Work task> In the material below, find the line with "[r²SCAN] Sc2InGaO6 (P-3m1), under" and the line with "[HSE] LaSiGeTaO8 (I-4m2): calculated", then output those two lines and every line between them, exactly.
Segment Open
DFT results

[LDA] ordered Zr0.5Ti0.5Te2, ultrathin sheet, in-plane ε_xx = ε_yy = -3%: calculated E_g = 0.00 eV
[HSE] ordered GaAs0.5Sb0.5 (P-4m2), using the In2AsSb cell parameters: calculated E_g = 0.00 eV; vs experiment: unstrained GaAs0.5Sb0.5 (alloy, F-43m): band gap = 0.81 eV
[r2SCAN+SOC] CdCu3O4 (Pm): calculated E_g = 0.00 eV
[optB88-vdW] MoSnSe4 (P-6m2), using the MoReSe4 cell parameters: calculated E_g = 0.00 eV
[GGA-PBE] ordered Sn0.5Si0.5O2 (R-3m), P = 8 GPa: calculated E_g = 1.80 eV
[optB86b-vdW] Ru2Ni (P4/nmm): calculated E_g = 0.00 eV
[r²SCAN] Sc2InGaO6 (P-3m1), under biaxial strain of +1% in the (0001) plane: calculated E_g = 2.58 eV
[r²SCAN] TaMoCN (P3m1): calculated E_g = 0.00 eV
[GGA-PBEsol] InBAsSb (Pmm2), P = 1.5 GPa: calculated E_g = 0.00 eV
[PBE0@PBE] MoSSe, ultrathin sheet, in-plane ε_xx = ε_yy = +1%: calculated E_g = 2.60 eV
[PBE0@PBE] cubic SZO: calculated E_g = 5.94 eV
[HSE06@PBE] BaSrZr2O6 (Amm2), +1% uniaxial strain along [001], other dimensions held: calculated E_g = 5.14 eV
[GGA-PBEsol] MoReS3Se, sheet, -1% biaxial strain in its plane: calculated E_g = 0.00 eV
[LDA] Mg2Cd3STe4 (Cm): calculated E_g = 0.99 eV
[HSE] LaSiGeTaO8 (I-4m2): calculated E_g = 4.62 eV
[GGA-PBEsol] ordered Mg0.5Zn0.5O (P-4m2), +1% equibiaxial strain in (001), other strain components zero: calculated E_g = 1.76 eV; vs experiment: Mg0.5Zn0.5O (alloy): band gap = 4.5 eV (film)
[GGA-PBE] CdB2CGe (Pmn21): calculated E_g = 0.00 eV
[GGA-PBE] GeSi2 (C2/c): calculated E_g = 0.41 eV
[vdW-DF-cx] Zr5Al2C3 (R-3m), under biaxial strain of -4.5% in the (0001) plane: calculated E_g = 0.00 eV
[LDA] FeCoMnNi (P4mm): calculated E_g = 0.00 eV
[GW (G₀W₀@PBE)] rutile SnO2 (P42/mnm): calculated E_g = 2.40 eV; vs experiment: band gap = 3.7 eV (n-type)
[GGA-PBEsol] GeHf2O6 (C222), P = 2 GPa: calculated E_g = 4.49 eV
[r²SCAN] cubic Laves phase YIr2, -1.5% equibiaxial strain in (001), other strain components zero: calculated E_g = 0.00 eV; vs experiment: unstrained YIr2 (Fd-3m): band gap = 0 eV (a metal, no gap)
[GGA-PBE] In3Sc3B2N8 (P3m1): calculated E_g = 0.40 eV
[GGA-PBE] W2MoO9 (Cmmm), -1.2% uniaxial strain along [010]: calculated E_g = 0.20 eV
[PW91] TaWCo4 (F-43m), NM calculation: calculated E_g = 0.00 eV
[PBE0@PBE] carbon (R-3): calculated E_g = 5.30 eV; vs experiment: C (diamond, Fd-3m): band gap = 5.6 eV (0 K)
[HSE06@PBE] ordered PbS0.875Se0.125 (Fmm2): calculated E_g = 1.51 eV
[PBE0] CuAgCl2 (P-4m2), P = 3 GPa: calculated E_g = 2.75 eV
[rev-vdW-DF2] SnMgSTe (R3m), under biaxial strain of -0.5% in the (0001) plane: calculated E_g = 0.15 eV
[GGA-PBEsol] Cs2PdC2 (P-3m1): calculated E_g = 1.60 eV
[r²SCAN] HfZrSe4 (P-3m1), +2% biaxial strain in the (0001) plane, other dimensions held: calculated E_g = 0.54 eV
Computed values

Compound	Symmetry	Method	Result
CsCuH2	R-3m	r2SCAN shifted to the HSE06 gap	ordinary index no at 589 nm (E ⊥ c) 2.51; refractive index at 589 nm for light polarized along c 2.39
C28H12F4N4O2S2	P-1	r2SCAN+rVV10	per-atom electron population of the occupied C(2p) states 2.5; carbon 2p band centre (filled states only, valence band top at zero) -5.58 eV; per-atom electron population of the occupied H(1s) states 0.7; hydrogen 1s band centre (filled states only, valence band top at zero) -5.76 eV; per-atom electron population of the occupied O(2p) states 4.1; oxygen 2p band centre (filled states only, valence band top at zero) -4.60 eV
tetragonal MgCu₈	I4/mmm, No. 139	DFT (r2SCAN)	spectral reflectance R(λ) at 450 nm 55 %; spectral reflectance R(λ) at 550 nm 65 %; spectral reflectance R(λ) at 633 nm 82 %; spectral reflectance R(λ) at 650 nm 85 %
tetragonal ScIr₂Ga	P4/mmm, No. 123	DFT (r2SCAN)	per-atom electron population of the occupied Sc(3d) states 1.9; occupied Sc 3d band center relative to the Fermi level -3.30 eV; per-atom electron population of the occupied Ir(5d) states 8.1; occupied Ir 5d band center relative to the Fermi level -3.42 eV; per-atom electron population of the occupied Ga(4s) states 1.1; occupied Ga 4s band center relative to the Fermi level -8.38 eV
Nb2Ir2In	P4/mbm	DFT (r2SCAN)	Drude plasma energy ħΩ_p 3.77 eV; rms band velocity at the Fermi level 4.42 ×10⁵ m/s; figure of merit ρ0λ 16.2 ×10⁻¹⁶ Ω m²; minimum plasma energy ħω_p 3.63 eV; plasma frequency along the direction where it is highest 4.02 eV; ρλ along the most favorable axis 13.9 ×10⁻¹⁶ Ω m²
tetragonal Cs₂TeCl₄F₂	I4/mmm, No. 139	hybrid DFT (HSE06)	calculated band gap 3.43 eV
orthorhombic NaAg₃O₂	Ibam, No. 72	DFT (r2SCAN)	effective mass of electrons 1.10 mₑ
YbNiIr	Imma	DFT (r2SCAN)	unscreened free-electron (Drude) plasma energy 3.20 eV; smallest principal Drude plasma energy ħω_p 2.84 eV; lowest volume plasmon energy Ep 14.92 eV; plasmonic quality factor −ε1/ε2 at 633 nm 0.56; opaque-surface solar absorptance α_sol 35 %; luminous transmittance of a 10 nm thick film 26 %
Computed values

Formula, Symmetry, System, Theory, Remark, Result, lab value
CH2N4, P1, -, HSE12s, -, computed band gap 6.58 eV, -
C4HN5, P2_1/c, +0.8% equibiaxial strain in (010), vdW-DF-cx, -, computed smallest direct gap 4.031 eV, -
C40H60N2O6, P-1, 2 GPa, HSE06+D3(BJ), -, computed band gap 1.67 eV, "C40H60N2O6 (P-1): optical gap 1.91 eV (film, optical absorption)"
CdZn3O4, R-3m, +1% equibiaxial strain in (0001), SevenNet-0+D3(BJ) (machine-learned potential), -, "energy relative to the unstrained cell 1.709 meV/atom; mean in-plane stress, positive in tension 2.519 GPa", -
Ca2Sb2O7 (calcium pyroantimonate), P2_1, -, MACE-MPA-0 (machine-learned potential), -, formation energy -2.22 eV/atom, -
Tl2AgSb, Amm2, 1 GPa, mBEEF, -, computed band gap 0.00 eV, -
HfMnC, P-62m, -, PET-OMat-S (machine-learned potential), -, elastic constant C44 178.4 GPa; Poisson's ratio (Hill average) 0.235; longitudinal speed of sound in a polycrystal 6.221 km/s; transverse speed of sound in a polycrystal 3.662 km/s; elastic Debye temperature 539.3 K, -
C6H8In2O4, P-1, -, rVV10, -, volume 10.8 Å³/atom, -
Ni2CoPb, F-43m, at the lattice parameters of Ni2CoSn, DFT-PBEsol, doubtful, magnetic moment 0.00 μB/atom, -
Pb2CaB6O12, R-3, -1.5% equibiaxial strain in (0001), revM11, -, computed band gap 10.61 eV, -
CaLaIrNi, Amm2, -, PET-OMat-S (machine-learned potential), -, shear modulus (Hill average) 25.96 GPa; Young's modulus (Hill average) 66.90 GPa; Poisson's ratio (Hill average) 0.289; longitudinal speed of sound in a polycrystal 3.373 km/s; transverse speed of sound in a polycrystal 1.838 km/s; elastic Debye temperature 213.9 K, -
Ba2Ca2LiZn, Amm2, -, PET-OMat-S (machine-learned potential), -, formation energy -0.07 eV/atom, -
CoAsO4, P2/m, -, r2SCAN+rVV10, -, lattice constant a 4.480 Å; lattice constant b 2.828 Å; lattice constant c 4.850 Å; density 5.346 g/cm³; mean distance to the nearest neighbour 1.855 Å; β of the conventional cell 90.21 °, -
YPt2Ge2, I4/mmm, -, hybrid DFT (HSE06), -, volume 18.4 Å³/atom, -
Mg4HgPbSe4Te2, Cm, -, DD-RSH-CAM, -, computed smallest direct gap 2.339 eV, -
Sr2Ni6Sn, C2/m, -0.5% uniaxial strain along [100], DFT-PBEsol, -, "density of states within about 0.2 eV of the Fermi level 0.864 states/eV per atom; energy relative to the unstrained cell 0.069 meV/atom; uniaxial stress, positive in tension -0.366 GPa", -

First-principles data

- L10 NiPt (space group P4/mmm): DFT-PBEsol spin polarisation near the Fermi level -36.89 %, modulus of rigidity (Hill average) 106.4 GPa, VRH Young's modulus 279.7 GPa, maximum local spin moment 0.729 Bohr magnetons; vs observed: Ni0.5Pt0.5 (alloy, Fm-3m): ordered moment 0.28 μB (for Ni, magnetic diffuse neutron scattering)
- Fe5ZnO8 (space group F-43m, #216), neutral Fe-site vacancy (4-fold site), periodic cell with 28 atoms: DFT-PBEsol spin polarisation near the Fermi level -58.95 %, net μ_spin per cell 13 Bohr magnetons, maximum local spin moment 3.386 Bohr magnetons
- BaYCu2O5 (space group P4/mmm, #123), Co-for-Cu substitution, 1-in-8 replacement: SCAN spin polarisation near the Fermi level -56.59 %, maximum local spin moment 2.279 Bohr magnetons
- RuVF6Cl2 (space group Fm-3m, #225), Fe-for-Ru substitution, 1-in-4 replacement: DFT-PBE (remark: doubtful) spin polarisation near the Fermi level -16.15 %, maximum local spin moment 3.795 Bohr magnetons
- FeCo2, (0001)-oriented film, around 12 Å thick, {111} surface in the parent cubic setting, substitutional Ir on the outermost Co sites: DFT-PBEsol (remark: doubtful) spin polarisation near the Fermi level 3.74 %
- SmPd2Ga2 (100) (space group I4/mmm, #139), 4.1 Å thick: DFT (LDA) spin polarisation near the Fermi level 80.88 %, maximum local spin moment 5.552 Bohr magnetons
- HfCo2 (space group Fd-3m), neutral Co-on-Hf antisite, 24-atom cell: DFT-PBEsol spin polarisation near the Fermi level -31.34 %, maximum local spin moment 0.973 Bohr magnetons
- L12 Pt3Fe (space group Pm-3m), (111) surface, 8.9 Å film: DFT-r2SCAN (remark: not the ground state) spin polarisation near the Fermi level -8.87 %, maximum local spin moment 3.492 Bohr magnetons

DFT results

According to Tersoff (force field), Ge₄Si (Imma, No. 74) ((010) biaxial strain, ε = -1.5%) has a volume of 22 Å³ per atom. According to PET-OMat-S (machine-learned potential), AlVHf₃Si₃ (Pm, No. 6) (+2.4% strain applied along the [010] axis) has a volume of 17 Å³ per atom. At the MACE-MPA-0 (machine-learned potential) level, AuInO (Cmme, No. 67) shows a volume of 22 Å³ per atom. According to PBEsol, TiGeO4 (Cmmm) (-0.5% biaxial strain in the (010) plane) has a volume of 10 Å³ per atom.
1. tetragonal Ti2CrPt2CuAl2 in #115, magnesium-on-titanium substitution (Mg_{Ti}), 1 in 8: PBEsol density of states within about 0.4 eV of the Fermi energy 0.576 states/eV per atom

We ran r2SCAN on Ti2VS4 (C2/m, #12) and found that its average Bader charge of Ti is 1.68 e, its average Bader charge of V is 1.37 e and its average Bader charge of S is -1.18 e. When Sc4GeC2 (Cmcm, #63) is calculated with r2SCAN, the average Bader charge of Sc is 1.59 e, the average Bader charge of Ge is -1.91 e and the average Bader charge of C is -2.22 e.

First-principles data

DFT (PBE) gives Al3MgB8 in Pmmm ((001)-plane biaxial strain: +2.4%) a cell volume per atom of 9.1 A^3/atom.
In experiments on SrSiN2 (P21/c), the volume is 13.81 Å³/atom (diffraction). optB88-vdW gives SrSiN2 in P4/nmm a cell volume per atom of 12.9 A^3/atom.
DFT (PBEsol) gives ordered Sn0.25Si0.75 in R3m a cell volume per atom of 23.3 A^3/atom.
PBEsol+D3 gives Cd2SSe in P-4m2 a cell volume per atom of 26.0 A^3/atom.
DFT (PBE) gives MgSn3O4 in Pm (at 2 GPa) a cell volume per atom of 18.6 A^3/atom.
DFT (r2SCAN) predicts that WSiGe2 in P-4m2 has a cell volume per atom of 22.4 A^3/atom.
As measured, unstrained MnVAs (P4/nmm) has a volume of 14.97 Å³/atom (diffraction). DFT (PBEsol) predicts that MnVAs in P4/nmm ((100)-plane biaxial strain: +0.75%) (remark: doubtful: the cells may differ in a second way, such as a distortion that only some of them made, so their differences needn't come from the stated change) has a cell volume per atom of 13.5 A^3/atom.
PET-OMat-S (machine-learned potential) gives MoGeSi in I4mm (+1.6% biaxial strain in the (001) plane) a cell volume per atom of 14.8 A^3/atom.
Experimentally, TaSi2 (P6422) has a volume of 14.47 Å³/atom (diffraction). DFT (PBEsol) predicts that TaSi2 in Fddd has a cell volume per atom of 14.4 A^3/atom.
DFT-LDA gives Cu5IrWTi3 in Amm2 (at p = 2 GPa) a cell volume per atom of 13.0 A^3/atom.
DFT-LDA gives ordered Hg0.5Zn0.5Te in P3m1 a cell volume per atom of 30.3 A^3/atom.
PET-OMat-S (machine-learned potential) predicts that Nb2WMo in P2/m (-1.2% biaxial strain in the (100) plane) has a cell volume per atom of 16.9 A^3/atom.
Segment Closed
Answer section>
[r²SCAN] Sc2InGaO6 (P-3m1), under biaxial strain of +1% in the (0001) plane: calculated E_g = 2.58 eV
[r²SCAN] TaMoCN (P3m1): calculated E_g = 0.00 eV
[GGA-PBEsol] InBAsSb (Pmm2), P = 1.5 GPa: calculated E_g = 0.00 eV
[PBE0@PBE] MoSSe, ultrathin sheet, in-plane ε_xx = ε_yy = +1%: calculated E_g = 2.60 eV
[PBE0@PBE] cubic SZO: calculated E_g = 5.94 eV
[HSE06@PBE] BaSrZr2O6 (Amm2), +1% uniaxial strain along [001], other dimensions held: calculated E_g = 5.14 eV
[GGA-PBEsol] MoReS3Se, sheet, -1% biaxial strain in its plane: calculated E_g = 0.00 eV
[LDA] Mg2Cd3STe4 (Cm): calculated E_g = 0.99 eV
[HSE] LaSiGeTaO8 (I-4m2): calculated E_g = 4.62 eV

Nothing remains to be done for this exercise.